━━━━━ EXTRACT ━━━━━

‘The Last Days of Ellis Island’ probes bureaucracy and abuse of power

A historical novel imagines the thoughts of a fictional commissioner, whose assault on a young immigrant years before leaves him full of regret.

|
World Editions
“The Last Days of Ellis Island” by Gaëlle Josse; translated by Natasha Lehrer, World Editions, 208 pp.

So many American families picture Ellis Island from the same perspective: through the stories of forebears who were among the millions of new immigrants passing through its halls.

In “The Last Days of Ellis Island,” Gaëlle Josse imagines a different viewpoint. Rather than viewing the facility through the eyes of those seeking a new life, the French poet and author hands the spyglass instead to a fictional bureaucrat within its walls. The character she creates, Commissioner John Mitchell, is the facility’s self-described “last guardian” and “last prisoner,” writing an account of his career as he readies the federal property for its 1954 shutdown after a 45-year career.

“I have an inexplicable urge to delve into a past I hoped I would be able to forget, but which it seems I cannot,” he begins.

━━━━━

TASK DESCRIPTION » In one to three sentences, explain why the viewpoint in the novel "The Last Days of Ellis Island" is called "different" in the article above.

━━━━━ INPUT DATA ━━━━━

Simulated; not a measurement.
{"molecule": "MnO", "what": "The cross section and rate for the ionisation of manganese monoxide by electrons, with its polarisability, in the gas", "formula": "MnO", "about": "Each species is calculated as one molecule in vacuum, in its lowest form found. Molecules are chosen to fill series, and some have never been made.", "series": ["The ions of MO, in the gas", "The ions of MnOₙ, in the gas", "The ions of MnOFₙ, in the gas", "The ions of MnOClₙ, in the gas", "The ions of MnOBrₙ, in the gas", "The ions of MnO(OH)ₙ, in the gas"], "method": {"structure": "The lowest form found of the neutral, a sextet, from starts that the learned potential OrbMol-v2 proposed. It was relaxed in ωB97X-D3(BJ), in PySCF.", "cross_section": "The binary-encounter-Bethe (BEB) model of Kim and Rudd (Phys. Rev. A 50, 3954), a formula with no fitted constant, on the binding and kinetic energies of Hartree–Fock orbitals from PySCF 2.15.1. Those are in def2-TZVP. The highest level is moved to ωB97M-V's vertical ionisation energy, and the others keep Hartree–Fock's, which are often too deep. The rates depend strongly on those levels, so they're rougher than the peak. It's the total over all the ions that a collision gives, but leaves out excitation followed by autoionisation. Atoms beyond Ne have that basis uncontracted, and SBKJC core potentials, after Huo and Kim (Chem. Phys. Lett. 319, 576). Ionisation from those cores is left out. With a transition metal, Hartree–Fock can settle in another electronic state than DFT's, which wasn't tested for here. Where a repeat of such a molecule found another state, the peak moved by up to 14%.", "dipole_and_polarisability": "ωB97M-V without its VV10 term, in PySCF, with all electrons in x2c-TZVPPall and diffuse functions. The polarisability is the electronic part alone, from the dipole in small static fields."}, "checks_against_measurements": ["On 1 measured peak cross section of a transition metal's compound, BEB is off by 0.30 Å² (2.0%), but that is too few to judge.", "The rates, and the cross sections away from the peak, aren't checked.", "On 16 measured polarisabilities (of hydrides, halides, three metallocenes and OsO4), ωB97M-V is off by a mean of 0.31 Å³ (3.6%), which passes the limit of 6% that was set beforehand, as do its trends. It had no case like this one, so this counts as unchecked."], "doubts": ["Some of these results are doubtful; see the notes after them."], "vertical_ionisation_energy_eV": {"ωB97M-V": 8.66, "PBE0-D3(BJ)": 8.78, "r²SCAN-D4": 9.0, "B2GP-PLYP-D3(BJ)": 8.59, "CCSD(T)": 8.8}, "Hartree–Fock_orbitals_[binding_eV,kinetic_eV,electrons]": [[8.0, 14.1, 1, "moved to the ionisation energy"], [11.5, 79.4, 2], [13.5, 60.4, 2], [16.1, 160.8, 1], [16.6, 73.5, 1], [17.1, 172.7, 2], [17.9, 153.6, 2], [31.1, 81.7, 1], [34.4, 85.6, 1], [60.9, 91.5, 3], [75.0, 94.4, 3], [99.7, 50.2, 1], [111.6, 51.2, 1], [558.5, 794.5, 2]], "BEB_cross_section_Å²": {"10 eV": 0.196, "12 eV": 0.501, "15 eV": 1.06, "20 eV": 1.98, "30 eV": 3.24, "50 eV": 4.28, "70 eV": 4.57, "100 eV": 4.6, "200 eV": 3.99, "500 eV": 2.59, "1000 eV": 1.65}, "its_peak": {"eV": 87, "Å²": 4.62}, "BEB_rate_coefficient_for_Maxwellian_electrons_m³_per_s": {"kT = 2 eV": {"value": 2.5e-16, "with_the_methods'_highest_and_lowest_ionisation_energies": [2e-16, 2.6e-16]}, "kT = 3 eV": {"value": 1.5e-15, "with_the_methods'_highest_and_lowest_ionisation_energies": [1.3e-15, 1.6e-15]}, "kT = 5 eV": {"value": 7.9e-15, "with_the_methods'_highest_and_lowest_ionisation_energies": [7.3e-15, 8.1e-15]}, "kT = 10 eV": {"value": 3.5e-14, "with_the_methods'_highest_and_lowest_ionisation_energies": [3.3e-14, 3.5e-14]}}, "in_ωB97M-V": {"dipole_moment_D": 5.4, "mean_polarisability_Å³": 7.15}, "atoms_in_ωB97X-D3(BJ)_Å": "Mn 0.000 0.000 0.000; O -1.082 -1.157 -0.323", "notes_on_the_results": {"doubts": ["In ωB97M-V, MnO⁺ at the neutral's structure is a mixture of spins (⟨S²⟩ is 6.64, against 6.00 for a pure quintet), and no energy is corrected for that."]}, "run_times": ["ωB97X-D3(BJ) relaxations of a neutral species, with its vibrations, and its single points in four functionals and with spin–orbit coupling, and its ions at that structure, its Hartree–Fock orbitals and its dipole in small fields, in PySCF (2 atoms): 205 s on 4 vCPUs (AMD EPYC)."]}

━━━━━

RESULT BELOW » Many American families picture Ellis Island through the stories of forebears who were among the millions of new immigrants passing through its halls. Rather than viewing the facility through the eyes of those seeking a new life, the novel presents it from the perspective of a fictional bureaucrat within its walls, Commissioner John Mitchell.